High-scoring affair at McNulty Academy’s annual Super Bowl of Multiplication in Amsterdam

In third grade's annual big game, neither side could be stopped by multiplication problems
High-scoring affair at McNulty Academy’s annual Super Bowl of Multiplication in Amsterdam
Team Saints huddles for a multiplication answer at McNulty Academy in Amsterdam.
Photographer: erica miller/gazette photographer

The eighth annual Super Bowl of Multiplication at the R.J. McNulty Academy for International Studies & Literacy Magnet School in Amsterdam was a good-old-fashioned shootout. Final score: 64-56.

The best multipliers in McNulty’s trio of third-grade classes squared off Friday in what has become an annual celebration of multiplication and battle.

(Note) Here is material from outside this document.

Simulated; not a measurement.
{"formula": "CuVF6", "space_group": "I4/mmm", "property": "relaxed structure and formation energy", "method": {"name": "r²SCAN", "program": "dft", "known_error": "On oxides and halides in our tests, it missed measured formation enthalpies by 0.07 eV per atom and volumes by 1% on average. Its competing phases and elements may have used any of our builds. Put on one zero, their energies agreed within 0.13 meV per atom in nine of ten, but about one magnetic run in fifty ended in another state."}, "notes": ["A learned potential took the relaxation's first steps, and DFT finished it. No distortion of lower symmetry was looked for, except any that an order of spins or orbitals brings, so the crystal may be unstable against one.", "The hull is built from a list of measured and predicted phases of these elements, in the same method. Most of those were relaxed by a learned potential and then loosely by DFT, which in a few left the potential's cell as it was.", "In our tests the cohesive energies of 22 transition metals missed by 0.4 eV per atom on average, and a compound carries its elements' errors in proportion.", "A label such as F1 counts that element's sites, in the structure's order.", "The formation energy is relative to fcc Cu, bcc V and F₂ molecules.", "Its gap is called direct or indirect in the zone of the magnetic cell, which is twice as large as the crystal's primitive cell and folds its bands.", "r²SCAN can choose the wrong magnetic order, or give one to a crystal that really has none."], "caution": "Some of these results are doubtful; see the notes after them.", "structure": {"cell": {"a": 5.342, "c": 8.092}, "sites": [["Cu", "2a", 0, 0, 0], ["V", "2b", 0, 0, 0.5], ["F", "4e", 0, 0, 0.2805], ["F", "8h", 0.2509, 0.2509, 0]], "relaxed_in": "r²SCAN", "before_relaxation": {"source": "a calculated one from the Open Quantum Materials Database", "space_group": "Fm-3m", "cell": {"a": 7.627}, "sites": [["Cu", "4a", 0, 0, 0], ["V", "4b", 0.5, 0.5, 0.5], ["F", "24e", 0.2633, 0, 0]]}}, "values": {"formation_energy_eV_per_atom": -2.623, "energy_above_hull_meV_per_atom": 33, "cohesive_energy_eV_per_atom": 4.35, "band_gap_eV": 0.25, "gap_is_direct": false, "least_direct_gap_eV": 0.42, "density_g_per_cm3": 3.29, "volume_Å3_per_atom": 14.43, "magnetic_order": "antiferromagnetic", "kind_of_order_is_decided_in_this_method": true, "net_moment_μB_per_formula_unit": 0.0, "dimensions_of_bonding": 3, "is_polar": false, "nearest_neighbours_Å": {"V–F": 1.78, "Cu–F": 1.9}, "neighbours": {"Cu": "6 F (4 at 1.90 and 2 at 2.27 Å) [CuF₆ octahedron, uneven bonds]", "V": "6 F (2 at 1.78 and 4 at 1.88 Å) [VF₆ octahedron]", "F1": "1 V at 1.78 Å and 1 Cu at 2.27 Å (V–F–Cu 180°)", "F2": "1 V at 1.88 Å and 1 Cu at 1.90 Å (V–F–Cu 180°)"}, "shortest_distances_of_other_pairs_Å": {"Cu–V": 3.78}, "lowest_mixture_of_other_formulas": [{"formula": "VF4", "space_group": "P2_1/c", "share_of_atoms": 0.625, "formation_energy_eV_per_atom": -3.106}, {"formula": "CuF2", "space_group": "P2_1/c", "share_of_atoms": 0.375, "formation_energy_eV_per_atom": -1.833, "structure_is_from": "the Materials Project"}], "energy_above_that_mixture_meV_per_atom": 6}, "notes_on_the_results": {"notes": ["The crystal's relaxation began in space group Fm-3m with 8 atoms in the primitive cell, and didn't keep that symmetry.", "Through its 6 F, Cu shares corners with 6 V. Through its 6 F, V shares corners with 6 Cu.", "The crystal lies 33 meV per atom above another structure of this formula, one from OQMD in space group P-1. That structure has a formation energy of −2.656 eV per atom and 12.1 Å³ per atom, and is listed with 8 atoms in its primitive cell. On its own mesh of k-points, that structure's gap is 0.6 eV in r²SCAN (a full calculation may find another magnetic order, and a gap that differs by about 1 eV).", "Without a U, the gap in r²SCAN of a compound with moments on an open d shell can be several times too narrow."]}, "run_times": {"relaxation_and_ground_state": ["The learned potential PET-OMat, first guess at the structure, which DFT may not use (8 atoms): 7 s on 4 vCPUs (AMD EPYC).", "r²SCAN single point, 13 runs (spin-polarised): from 6 s (8 atoms, 6×6×6 k-mesh, light settings) to 64 s (32 atoms, 54 k-points, light settings) on 4 vCPUs (AMD EPYC), summing to 4.1 min.", "r²SCAN single point (32 atoms, 54 k-points, spin-polarised, light settings): 2.2 min on 16 vCPUs (AMD EPYC).", "r²SCAN relaxation (8 atoms, 7×7×7 k-mesh, spin-polarised, 6 steps): 70 s on 4 vCPUs (AMD EPYC).", "r²SCAN relaxation (32 atoms, 5×5×5 k-mesh, spin-polarised, 5 steps): 2.4 min on 16 vCPUs (AMD EPYC).", "r²SCAN single point, 7 runs (light settings): from 3 s (8 atoms, 6×6×6 k-mesh) to 8 s (8 atoms, 6×6×6 k-mesh, spin-polarised) on 4 vCPUs (AMD EPYC), summing to 44 s.", "r²SCAN single point, 6 runs (spin-polarised): from 7 s (16 atoms, 256 k-points) to 21 s (32 atoms, 108 k-points, light settings) on 16 vCPUs, summing to 80 s.", "r²SCAN relaxation, 5 runs (spin-polarised): from 7 s (8 atoms, 7×7×7 k-mesh, 7 steps) to 71 s (32 atoms, 96 k-points, 10 steps) on 16 vCPUs, summing to 2.7 min.", "r²SCAN single point with band energies, 2 runs (16 atoms, 256 k-points, spin-polarised): 10 s (bands at 79 k-points) and 18 s (bands at 18 k-points) on 16 vCPUs.", "Together these used 2.8 vCPU-hours."]}}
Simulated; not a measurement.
{"formula": "La5Si3N9", "space_group": "Cmce", "property": "surface energy and band edges", "of": {"face": "(1 1 0)", "termination": "half a plane of La4N4, with La at 0.26 Å beneath it as cut"}, "method": {"name": "r²SCAN on a slab, with HSE06 for the band edges that are marked so", "program": "dft", "known_error": "In our tests on ten faces, ionisation energies were on average 0.4 eV off in HSE06 and 0.8 in r²SCAN, and up to 1.1 and 1.7 too low (MgO), and seven faces' affinities 0.3 and 0.4 eV off on average, and up to 0.9 and 1.2; the surface energy is untested."}, "notes": ["The band edges are the crystal's own, and leave out the face's states in the gap.", "The cut leaves half of one plane on each side, and a face that ends in a whole plane can have very different values.", "The cut breaks 28.7 La–N (2.41 to 3.10 Å) and 1.6 Si–N (1.73 Å) bonds per nm², besides 1.6 La–N (3.37 Å) contacts, for the two new faces together.", "The slab is bare and stoichiometric. A learned potential (PET-OMat) chose its cut and starting positions, from which r²SCAN relaxed it, with its middle held. A reconstruction may have been missed.", "The remaining notes are on the crystal's structure and ground state.", "The gap in r²SCAN is typically 20 to 30% too narrow, by our tests."], "caution": "Some of these results are doubtful; see the notes after them.", "values": {"surface_energy_J_per_m2": 1.49, "ionisation_energy_eV": 2.96, "electron_affinity_eV": 0.67, "ionisation_energy_hse06_eV": 3.28, "electron_affinity_hse06_eV": 0.36, "gap_at_face_eV": 1.61, "empty_surface_states_below_conduction_bottom_eV": 0.69, "tensile_surface_stress_averaged_over_directions_N_per_m": -0.5, "outer_atoms_move_out_from_slab_middle_A": {"N": {"least": -0.15, "greatest": -0.01}, "La": {"least": -0.34, "greatest": -0.14}}}, "structure": {"cell": {"a": 10.677, "b": 11.435, "c": 16.032}, "sites": [["La", "8d", 0.2068, 0, 0], ["La", "8f", 0, 0.0038, 0.3863], ["La", "8f", 0, 0.0179, 0.8378], ["La", "16g", 0.2106, 0.2436, 0.6305], ["Si", "8e", 0.25, 0.0357, 0.25], ["Si", "8f", 0, 0.2223, 0.2737], ["Si", "8f", 0, 0.2381, 0.4824], ["N", "8f", 0, 0.1365, 0.0444], ["N", "8f", 0, 0.1626, 0.7056], ["N", "8f", 0, 0.2299, 0.8757], ["N", "16g", 0.1246, 0.1304, 0.2575], ["N", "16g", 0.1312, 0.1471, 0.4996], ["N", "16g", 0.2382, 0.0354, 0.8453]], "relaxed_in": "r²SCAN", "starting_structure": "a calculated one from the Materials Project", "slab": {"atoms": 204, "thickness_A": 23.4, "surface_cell": {"a": 7.82, "b": 16.03, "gamma": 90.0}}}, "ground_state": {"method": "r²SCAN", "program": "dft", "energy_above_hull_meV_per_atom": 0, "magnetic_order": "none"}, "notes_on_the_results": {"notes": ["The lowest of the face's empty states lies only 1.35 eV under the vacuum level, and so may reach well outside the face.", "Another cut of this face gives 1.49 J/m²."]}, "run_times": {"this_property": ["The learned potential PET-OMat, first guess at the structure, which DFT may not use (68 atoms): 12 s on 4 vCPUs (Intel Xeon).", "The learned potential PET-OMat, screening and relaxations of candidate slabs, 5 runs: from 10 s (at most 128 atoms) to 12 min (at most 200 atoms, 6 faces) on 16 vCPUs, summing to 23 min.", "r²SCAN relaxation in a fixed cell, 8 runs (cell with vacuum): from 43 s (68 atoms, 9 k-points, 7 steps) to 3.3 min (204 atoms, 3 k-points, 7 steps) on 16 vCPUs, summing to 16 min.", "r²SCAN single point, 20 runs: from 11 s (68 atoms, 4 k-points, cell with vacuum) to 7.2 min (136 atoms, 49 k-points, cell with vacuum) on 16 vCPUs (AMD EPYC), summing to 34 min.", "r²SCAN single point with band energies, 6 runs: from 11 s (68 atoms, 8 k-points, bands at 1 k-point) to 7.1 min (204 atoms, 6 k-points, bands at 17 k-points, cell with vacuum) on 16 vCPUs (AMD EPYC), summing to 21 min.", "HSE06 single point with band energies (68 atoms, 8 k-points, bands at 2 k-points): 89 s on 32 vCPUs (Intel Xeon).", "HSE06 single point, 4 runs (cell with vacuum): from 61 s (68 atoms, 4 k-points) to 7.3 min (136 atoms, 3 k-points) on 16 vCPUs (AMD EPYC), summing to 14 min.", "Together these used 29 vCPU-hours.", "These runs were for 6 cuts of its faces together."]}}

Students earn a spot on the field – it’s actually a basketball court with tape marking out yard lines and orange cones designating the sidelines – if they can memorize all of their basic multiplication facts. The multiplication tables – “five times two is 10, five times three is 15, five times four is 20,” and so on – serve as a foundation of all the math that comes afterward.

“Multiplication is a huge part of third-grade math, and they need to know their facts to be successful in third grade and every grade beyond,” said Karyn Cognetti, a McNulty teacher who has led the multiplication bowl since its inception.

For eight years now, the school has hosted the competition to excite students about learning their basic multiplication tables. Working in teams, students pass a football back and forth; after each catch, principal Eric Romano called out a multiplication problem. The students huddled before calling out their answer. A correct answer moves the ball closer to the end zone. Enough correct answers and they score.

The problems came in a fast frenzy as each team moved down the field with ease.

“Three times six?”

“18.”

“Nine times nine?”

“81.”

But the toughest problems were reserved for two-point conversions.

“Eight times 80?” Romano called out.

After conferring together in the huddle, many of the third-grade students puzzling through the problem with their fingertips, the group landed on their answer. “640.

“640 is correct,” Cognetti cheered another score.

In the end, the McNulty Jaguars barely edged out the McNulty Saints, scoring as the final seconds of the game ticked off the clock.

“It was good because we won,” said 9-year-old Jeshuaine Ressy, who caught one pass as she spun around and clung tightly to the ball in the endzone. “We just kept on getting points, because we are smart and know our multiplication facts.”

She wasn’t wrong. From the start of the game, both teams went back and forth, scoring on every possession. In fact, the teams could not be stopped on any possession. In fact, the teams could not be stopped on any down.

Both teams answered every multiplication problem thrown at them with aplomb. With neither team fumbling a problem, the game came down to clock management and who had the final possession.

“The coin toss, that gave them more time to score,” 8-year-old Mason Uriola, captain of the losing team, said after the game. But he was proud of his team. “They were working together, having fun and getting them all correct.”